What you are asked to do - From the blog about four years at university in Bath, list the three great experiences that the writer reports having had in the second year.

(Text begins)

In this blog I will talk through my four years at university, whilst reflecting on my experiences to share tips I've picked up from my time here at Bath.

Left: Callie as a first-year student standing inside a room. Right: Callie on graduation day standing by flowers.
From volunteering fresher (November 2015) to fully-fledged graduate (July 2019)


University beginnings

As like most university students, my first year began with Freshers’ Week. Also like most others, I had many concerns about settling in and the daunting years of university ahead of me.

  • Adulting to keep yourself alive – There’s so much to say for adult life. The main skills I would tell you to be familiar with are cooking, washing clothes and budgeting. Ask your family for advice and know that there is plenty of information online to help guide you.
  • Start earning – I would recommend getting a part-time job, especially if finances are of concern to you. Your first year would be the most manageable time as many universities offer work on campus. Here at Bath, almost all bar/restaurant staff are current students earning money.
  • Be ready to mingle - My first tip would be to remember everyone is going through the same experience. For most, it is their first time away from home, living independently and knowing no-one. Please don’t lock yourself away. Your room may feel safer but ultimately, isolation will only make it harder to form new relationships.
A group of smiling students in the club wearing togas/bedsheets.
Toga night of Freshers' week. A group of us from my flat and nearby flats wearing togas (bedsheets) for the annual Freshers' toga night. (September 2015)


Round two of studies

Studying during my second year was harder than I expected. It’s not quite like school where the difficulty increases gradually. Each year at university is a jump up rather than a step up. Despite this, I had some great experiences in the second year: I went on a week-long field course as part of my studies, helped to organise volunteer events and secured a placement for next year.

  • It may be harder than you expect - Academically, I found the step up from first to the second year harder than the step up from A levels to the first year. I then realised how easy we had had it in the first year, where my exams consisted of ticking boxes in multiple-choice questions. Adjusting to hour-long essay questions was a bit of a shock and I felt in the deep end when it came to January exams. Thankfully, I reached out to my family who helped snap me back into the real world and when exam results came out, I had done much better than I thought.

(Text ends)
(Stored data begins)

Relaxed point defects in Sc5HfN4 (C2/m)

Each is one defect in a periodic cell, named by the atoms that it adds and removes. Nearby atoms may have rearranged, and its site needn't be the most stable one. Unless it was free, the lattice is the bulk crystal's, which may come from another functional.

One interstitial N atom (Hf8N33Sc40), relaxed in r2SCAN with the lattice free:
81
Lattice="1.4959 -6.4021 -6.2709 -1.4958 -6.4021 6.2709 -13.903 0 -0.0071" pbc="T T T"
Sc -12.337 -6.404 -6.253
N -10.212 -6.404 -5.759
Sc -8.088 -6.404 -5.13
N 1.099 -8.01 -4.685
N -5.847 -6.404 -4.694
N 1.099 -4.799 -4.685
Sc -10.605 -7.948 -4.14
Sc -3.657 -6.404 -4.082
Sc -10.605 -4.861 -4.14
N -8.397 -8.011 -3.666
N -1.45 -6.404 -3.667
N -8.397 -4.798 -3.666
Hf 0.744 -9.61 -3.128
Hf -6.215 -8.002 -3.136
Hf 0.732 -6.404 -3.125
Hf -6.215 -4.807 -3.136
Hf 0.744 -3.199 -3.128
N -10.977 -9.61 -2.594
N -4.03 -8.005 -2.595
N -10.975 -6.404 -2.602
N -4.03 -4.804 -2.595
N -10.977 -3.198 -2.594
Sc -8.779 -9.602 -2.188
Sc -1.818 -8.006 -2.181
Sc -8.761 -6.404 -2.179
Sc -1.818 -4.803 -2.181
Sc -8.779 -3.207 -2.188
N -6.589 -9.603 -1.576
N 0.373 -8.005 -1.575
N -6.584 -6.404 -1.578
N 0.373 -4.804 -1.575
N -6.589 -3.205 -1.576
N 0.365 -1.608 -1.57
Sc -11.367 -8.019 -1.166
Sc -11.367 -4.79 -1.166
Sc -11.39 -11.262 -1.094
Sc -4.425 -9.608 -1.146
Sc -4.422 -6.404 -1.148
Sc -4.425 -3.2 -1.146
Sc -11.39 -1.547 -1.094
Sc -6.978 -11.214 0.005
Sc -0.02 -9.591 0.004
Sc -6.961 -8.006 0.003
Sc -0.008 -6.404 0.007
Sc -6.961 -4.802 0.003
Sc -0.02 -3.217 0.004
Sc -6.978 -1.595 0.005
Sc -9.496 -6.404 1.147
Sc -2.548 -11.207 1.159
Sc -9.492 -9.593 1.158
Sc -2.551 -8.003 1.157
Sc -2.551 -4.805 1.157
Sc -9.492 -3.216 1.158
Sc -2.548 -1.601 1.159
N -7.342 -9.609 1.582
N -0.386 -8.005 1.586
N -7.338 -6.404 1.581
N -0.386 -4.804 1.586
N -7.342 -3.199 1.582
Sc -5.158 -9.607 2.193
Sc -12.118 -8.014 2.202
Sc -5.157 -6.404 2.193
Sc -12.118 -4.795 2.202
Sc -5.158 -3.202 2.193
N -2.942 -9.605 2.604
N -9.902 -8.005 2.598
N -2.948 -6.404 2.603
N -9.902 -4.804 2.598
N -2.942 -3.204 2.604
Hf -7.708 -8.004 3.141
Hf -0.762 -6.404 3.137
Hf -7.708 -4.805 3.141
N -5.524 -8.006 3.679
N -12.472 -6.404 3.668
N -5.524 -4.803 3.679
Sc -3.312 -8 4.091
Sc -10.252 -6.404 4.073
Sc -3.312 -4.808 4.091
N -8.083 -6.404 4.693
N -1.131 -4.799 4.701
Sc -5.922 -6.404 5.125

(Stored data ends)

Expected answer -
- Going on a week-long field course as part of the writer's studies
- Helping to organise volunteer events
- Securing a placement for the next year